- What interested me was putting something on the screen that nobody else had on the screen, which was difficult to find. And I was interested in visuals, and locations that had not been photographed, and I was also interested in leaving California to find those locations, because every rock, every tree within 50 miles of Los Angeles, had been photographed.
- [on Ray Harryhausen] It's been a great pleasure of mine to see Ray at work. That power of concentration, his area of creative design, and his ability to do what today crews of 70 or 80 men are doing is certainly unmatched in cinematic history.

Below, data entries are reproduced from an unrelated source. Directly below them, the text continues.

Q: What does r2SCAN give for MgPd7 [Fm-3m]?
A: The elastic shear modulus is 49.2 GPa, the Young's modulus is 134 GPa, the Poisson ratio (ν) is 0.36, the ρ is 10.6 g/cm3, the bulk modulus is 165 GPa and the universal anisotropic index is 1.4.

Task: estimate the r2SCAN result for La3Ni4Cu2 [C2/m].
Answer: elastic shear modulus 22.6 GPa, Young's modulus 62.3 GPa, Poisson ratio (ν) 0.38, ρ 7.71 g/cm3, bulk modulus 86.0 GPa and universal anisotropic index 1.2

Simulation summary

Q: What does r²SCAN give for Ag2Cu3InSn2 (space group Pm)?
A: The theoretical band gap is 0.00 eV.

Task: estimate the PBE+D3(BJ) result for trigonal Zn2Cd3MgO6 (space group P3m1, trigonal) (P3m1 ordering, 12% unlike pairs) (remark: doubtful: so small a gap may close between the k-points).
Answer: theoretical band gap 0.03 eV

Task: estimate the r²SCAN result for monoclinic ordered GaP0.375As0.625 (space group P2, monoclinic).
Answer: theoretical band gap 1.44 eV

Task: estimate the GGA-PBE result for hexagonal HgCsBr3 (space group P63mc, hexagonal).
Answer: theoretical band gap 1.68 eV
Experiment gives HgCsBr3 (trigonal noncentrosymmetric, P32) a band gap of 3.0 eV (powder, UV-vis diffuse reflectance).

Q: What does HSE06@PBE give for trigonal ZnAgLuP2 (space group P3m1, trigonal) (uniaxially strained by +2% along [0001])?
A: The theoretical band gap is 1.08 eV.

Task: estimate the PBE0 result for rhombohedral AuAsSSe (space group R3m, rhombohedral) (external pressure of 3 GPa).
Answer: theoretical band gap 1.52 eV

Q: What does GW (G₀W₀@PBE) give for cubic Sn3As4 (space group P-43m, cubic)?
A: The theoretical band gap is 0.71 eV.

Q: What does GGA-PBEsol give for cubic Ge3N4 (space group I-43d, cubic)?
A: The theoretical band gap is 1.85 eV.

Task: estimate the DFT-LDA result for monoclinic NbTaAl2O8 (space group Cm, monoclinic) (-3% equibiaxial strain in (001)).
Answer: theoretical band gap 3.46 eV

Task: estimate the HSE06@PBE result for 8H-SiC (space group P63mc).
Answer: theoretical band gap 2.68 eV
In the lab, it shows a band gap of 2.86 eV (8H, indirect, exciton gap).

Task: estimate the HSE06@PBE result for tetragonal ordered W0.75Mo0.25O3 (space group I4mm, tetragonal) (external pressure of 6 GPa).
Answer: theoretical band gap 2.02 eV

Task: estimate the HSE result for trigonal GaAuS2 (space group P3m1, trigonal).
Answer: theoretical band gap 0.00 eV

Task: estimate the DFT-LDA result for L12 Rh3Th.
Answer: theoretical band gap 0.00 eV
As measured, it has a band gap of 0 eV (AuCu3 type, metallic, no gap).

Q: What does mBJ give for monoclinic Sc2YN3 (space group C2/c, monoclinic)?
A: The theoretical band gap is 1.02 eV.

Q: What does GGA-PBE give for brookite (TiO2) (uniaxially strained by -2% along [001])?
A: The theoretical band gap is 2.31 eV.
As measured, unstrained TiO2 (brookite, Pbca) has a band gap of 3.3 eV.

Task: estimate the r2SCAN+rVV10 result for cubic Nb4C3N (space group Pm-3m, cubic).
Answer: theoretical band gap 0.00 eV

Computed values

Formula; System; Theory; Remark; Change in initial-state Si 2p binding energy caused by the defect at one atom 0.8 Å from its centre [eV]; Defect-induced initial-state Si 2p binding-energy shift averaged over 2 atoms 2.7 Å from the defect center [eV]; Change in initial-state Si 2p binding energy caused by the defect at one atom 2.9 Å from its centre [eV]; Change in initial-state O 1s binding energy caused by the defect at one atom 3.0 Å from its centre [eV]; Defect-induced chemical shift of the oxygen 1s binding energy (initial state, one atom, lower-valued of 2 environments at 3.2 Å from the defect centre) [eV]; Defect-induced ΔEB(O 1s) (initial state, one atom 3.2 Å from the defect center, higher of 2 distinct values there) [eV]
SiO2 on (001) silicon (model 3); "Si dangling bond (backed by three Si) with added F (charge 0; 0.1 Å into the Si from the interface; nearest its centre are F at 0.8 Å, Si at 0.8 Å and Si at 2.7 Å) in a stack"; PBEsol on HSE06 geometries; "atoms' shifts narrowly missed their lab check; one small model of the interface"; 0.86; -0.03; 0.01; -0.04; -0.19; 0.01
With r2SCAN+rVV10, we obtain for InAlO2 (R-3m) a bulk modulus B of 172 GPa.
{"compound": "Tl3BS3", "space_group": "P21/m", "method": "r²SCAN", "highest polar longitudinal frequency [cm-1]": 837}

- Nobody paid any attention to us. Nobody said, "Why did you do this?" and "Why did you do that?" We just did it, and when the picture was finished, they saw it. We had full control, artistic control without any interference. That was worth the price of making a "B" picture, as opposed to an "A" picture.
- [on Sam Katzman] [He] knew everything there was to know about making a movie. He was a very enterprising fellow, and was enormously intuitive. But, he was a very tough taskmaster and a real skinflint. I managed to get along well with Sam, because I knew what he was and respected what he did. Unfortunately, all his input was negative. He never contributed anything positive. I would suggest an idea, and he would knock it down. I would argue with him, but I never got very far. He wouldn't say, "Do this instead of that"; he would only say, "'Don't do this"--and I didn't. I certainly learned the value of a dollar from Sam.